If you read the print edition of the May/June Steel Times International you will see the headline: No short-term solution for the China syndrome. And while there is clearly a reference to the 1979 movie starring Jane Fonda, Jack Lemmon and Michael Douglas, the leader in question, while nothing to do with a nuclear meltdown, has plenty to say about a potential meltdown of sorts if China continues to dump steel products on world markets.
This month’s China Update is longer than usual as it addresses what the ‘rest of the world’ steel industry is clearly very concerned about; so concerned that its leading national associations – including EUROFER, the American Iron & Steel Institute and Alacero (the Latin American Steel Association) – penned an open letter to the Chinese government with a view to making their feelings known and, hopefully, generating enough awareness of the situation to make a difference.
Steel Times International speaks exclusively to the figureheads of the aforementioned associations about the purpose of the open letter and asks whether such an exercise will help change the course of the global steel industry going forward. One thing is for certain, there is no short-term solution to the problem, according to Mario Longhi, CEO of US Steel.

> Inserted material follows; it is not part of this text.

Computed values

an unsupported (001) nanosheet comprising 8 cationic layers of m-HfO<sub>2</sub> (P21/c) (pristine surfaces, 2D lattice optimized, areas of the initial as-cut cell) was studied in one-shot HSE06 on r²SCAN+rVV10 orbitals and geometries (remark: not checked against measurements; the k-mesh can miss a band edge), where its ionisation energy (mean of both faces) equals 8.51 eV, its EA (average of both surfaces) equals 2.82 eV and its theoretical electronic band gap (counting any surface states) equals 5.69 eV.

We also report from Cleveland, Ohio, on the recent AISTech convention and ‘exposition’ (as they call it in the USA), which proved to be a great success all round. For Steel Times International, it was interesting on many fronts. Not only did the magazine have its own stand at the show, we also managed to talk to the heads of some of the USA’s leading steelmakers, including ArcelorMittal USA’s CEO Andrew Harshaw, who said that the only place to solve the problem of China was in Washington DC. Bringing a touch of High Noon to a press conference, Harshaw said: “At the end of the day the only thing they’re going to respect is the law.”

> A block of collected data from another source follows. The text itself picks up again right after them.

Calculated properties

| Compound | Space group | Method | Result |
|---|---|---|---|
| (AsBr₃)(BrCl)₃ | R3, no. 146 | rev-vdW-DF2 | atomic volume 32 Å^3/atom |
| Yb2InGe2 | P4/mbm | PBEsol, quasi-harmonic to first order | mean linear thermal expansivity at 300 K calculated with the PBEsol functional 18.0 10⁻⁶/K; thermodynamic Gruneisen parameter γth from PBEsol at T = 300 K 1.76; PBEsol thermal pressure coefficient at 300 K 3.33 MPa/K |
| Li₃Cu₂P₂ | P4̄m2, no. 115 | DFT-r2SCAN | minimum principal-axis plasma energy ħω_p,min 4.38 eV; solar absorption efficiency of a flat surface 50 %; plasmonic figure of merit −ε′/ε″ at 633 nm 0.00; reflectance R at λ = 633 nm 3 %; visible light transmittance of a film 10 nm thick 92 %; polarised reflectance contrast ΔR at 633 nm 0 points |
| Y₃Sc₃ReTe₂ | P6̄2m, no. 189 | DFT-PBE | formation energy -0.7 eV atom⁻¹ |
| PbBrF | P4/nmm, no. 129 | DFT-HSE06 | theoretical minimum vertical gap between the valence and conduction bands 3.59 eV; density 7.32 g/cm3; ΔE vs. competing phases -20 meV/atom |
| MgAl₂Se₄ | R3̄m, no. 166 | r2SCAN+rVV10 | atomic volume 24 Å^3/atom |
| K₂Cd₂SnP | Pmma, no. 51 | DFT-r2SCAN | largest local moment 0.21 μB; magnetisation μ0M 0.00 T; absolute value of the spin polarization at EF 0.0 %; energy change from FM to the most stable non-FM ordering -10 meV per magnetic atom |
| KZnScTe3 | Cmcm | DFT-r2SCAN | atomic volume 31 Å^3/atom |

Outgoing AIST (Association for Iron & Steel Technology) president Glenn Pushis from Indiana-based Steel Dynamics, put aside valuable time to answer some questions posed by Steel Times International, including one on China. He made the very valid point that it’s not just China but South Korea, Russia and Brazil that have significantly increased exports to the USA.

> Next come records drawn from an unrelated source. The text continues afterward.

Computed values

According to r2SCAN+D4, rhombohedral Si2H3F5 (R3m, No. 160) has a magnetization M of 0.0 μ_B/atom. According to DFT-r2SCAN, tetragonal LaNiGe (I4_1md, No. 109) has a magnetization M of 0.0 μ_B/atom. At the DFT-r2SCAN level, orthorhombic CuMn2S3 (Cmc2_1, No. 36) shows a magnetization M of 0.0 μ_B/atom. At the DFT-r2SCAN level, tetragonal KFeO (I4/mmm, No. 139) shows a magnetization M of 0.0 μ_B/atom.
Crystal	System	Theory	Mean electron effective mass [m_e]
BiGeSbTe4	sheet, in-plane strain: +1%, biaxial	WC	0.09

DFT results

[HSE06 hybrid DFT] Rh8Li3ZnGe4 (space group I4/mmm): density of states within about 0.4 eV of the Fermi energy = 0.194 states/eV per atom
[vdW-DF2] Hf2ZrNbS8 (space group P3m1), +1.6% uniaxial strain along [1-100], other dimensions held: density of states within about 0.4 eV of the Fermi energy = 0.239 states/eV per atom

{"formula": "CoPtSi (cobalt platinum silicide)", "sg": "P4/nmm, #129", "xc": "SOGGA11", "mean atomic volume [Å3/atom]": 13.0}
{"formula": "tetragonal SrTiO3", "sg": "I4/mcm, #140", "xc": "DFT (r2SCAN)", "mean atomic volume [Å3/atom]": 12.0, "measured": "volume = 11.84 Å³/atom (diffraction)"}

The theme of China continues in our report on CRU’s World Steel Conference in Brazil where Chris Houlden warned delegates that there would be no silver linings going forward. While Houlden apologised from the very beginning for being the bearer of bad tidings – plunging global demand, prices falling off a cliff and great economic and geo-political risks – Wiley Rein’s Alan Price had no such qualms. China, he said, has built the world’s largest steel industry even though it lacks any comparative advantage in making steel. According to Price, 19-20 of China’s biggest steelmakers are state-owned and the country is moving towards market socialism, not a market economy.
Steel Times International carries a number of technical papers covering process control, BOF and electric steelmaking. We have two Perspectives Q&A features from HyGear and TMEIC Global and an interesting History page on UK pig iron production during the World War One. There are also country reports from Brazil and the USA and a healthy industry news section.